Since 1999’s Those Who Love Me Can Take the Train (his first collaboration with the great cinematographer Eric Gautier), Chéreau has emerged as a daredevil stylist. His movies reach for an operatic pitch and are often characterized by a wild abandon and hectic physicality. (Conrad himself called “The Return” a collection of “physical impressions: impressions of sound and sight.”) As befits a microscopic study of a relationship that shifts moment to moment, Gabrielle crackles with electric urgency. Chéreau keeps things off-balance by switching, sometimes for no discernible reason, between color and black-and-white; Gautier’s fleet, responsive camerawork here constitutes a master class in lighting and shooting faces and interiors in CinemaScope.

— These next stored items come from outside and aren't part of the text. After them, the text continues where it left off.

Simulation summary

monoclinic Cd4ZnSe3S2 (space group No. 8) was studied in PBEsol, where its mean distance from S to its 4 nearest neighbours equals 2.489 Å and its mean distance from Se to its 4 nearest neighbours equals 2.588 Å.
monoclinic CdHg5Se5S (space group No. 6) was studied in PBE, where its mean distance from S to its 4 nearest neighbours equals 2.615 Å and its mean distance from Se to its 4 nearest neighbours equals 2.702 Å.
orthorhombic Pb2SO (space group No. 26) was studied in rVV10, where its mean distance from S to its 4 nearest neighbours equals 2.882 Å.
Within PBEsol, triclinic La8O4Se7S (space group No. 1) is found to have a mean distance from S to its 4 nearest neighbours of 2.945 Å.
Cd6Te2S3Se (space group Cm) was studied in PBEsol, where its mean distance from S to its 4 nearest neighbours equals 2.554 Å and its mean distance from Te to its 4 nearest neighbours equals 2.782 Å.
monoclinic Cd2SeSO8 (space group No. 6) was studied in PBE, where its mean distance from S to its 4 nearest neighbours equals 1.496 Å and its mean distance from Se to its 4 nearest neighbours equals 1.679 Å.
orthorhombic CdZn3SeS2Te (space group No. 25) was studied in PBE, where its mean distance from S to its 4 nearest neighbours equals 2.452 Å.
Within PBEsol, orthorhombic Hg4SeTeS2 (space group No. 25) is found to have a mean distance from S to its 4 nearest neighbours of 2.578 Å.
monoclinic Ta3SeS3 (space group No. 8) was studied in PBE, where its mean distance from S to its 4 nearest neighbours equals 2.514 Å and its mean distance from Se to its 4 nearest neighbours equals 2.690 Å.
Hg2Zn3TeS2Se2 (space group Pm) was studied in PBE, where its mean distance from S to its 4 nearest neighbours equals 2.484 Å and its mean distance from Te to its 4 nearest neighbours equals 2.718 Å.
Hg4Zn2S3Te3 (space group Pm) was studied in PBEsol, where its mean distance from S to its 4 nearest neighbours equals 2.517 Å.
Hg2SO4 (space group P2/c) was studied in r2SCAN+D3(BJ), where its mean distance from S to its 4 nearest neighbours equals 1.483 Å.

The main challenge confronting Chéreau is how to dramatize an epiphany, especially one as complex and unpredictable as Jean experiences. That he succeeds is testament to his phenomenal leads, who deliver easily two of the year’s best performances, as psychologically intricate as they are palpably intense. Like “The Return,” Gabrielle monitors the husband’s minutely shaded reaction to his wife’s outbreak of passion—from bafflement and humiliation to a terrified comprehension. Conrad, however, left the wife a nameless cipher—she first appears (in both story and movie) behind a veil. Having given her a name, titled his film for her, and enlisted the fearless Huppert to embody her, Chéreau obviously intends to redress the balance. In this domestic battle, played out amid silently bustling servants and stiffly poised dinner guests, the wife’s reproachful, wounding silences cut deeper than the husband’s stunned, wounded outbursts. The contorted recriminations build to an astonishing scene in which Jean storms into Gabrielle’s bedroom and mounts her, in a ridiculous, mortifying attempt to resuscitate their moribund marriage.

Almost the entire film unfolds within the unhappy couple’s home, an ornate, sumptuously upholstered expanse lit to suggest a mausoleum. Gabrielle makes apparent what was quietly ominous in Conrad’s story—that the unfaithful wife’s return is a sort of haunting. At once robust and ethereal, this is an existential ghost story, with fresh blood pulsing through its veins.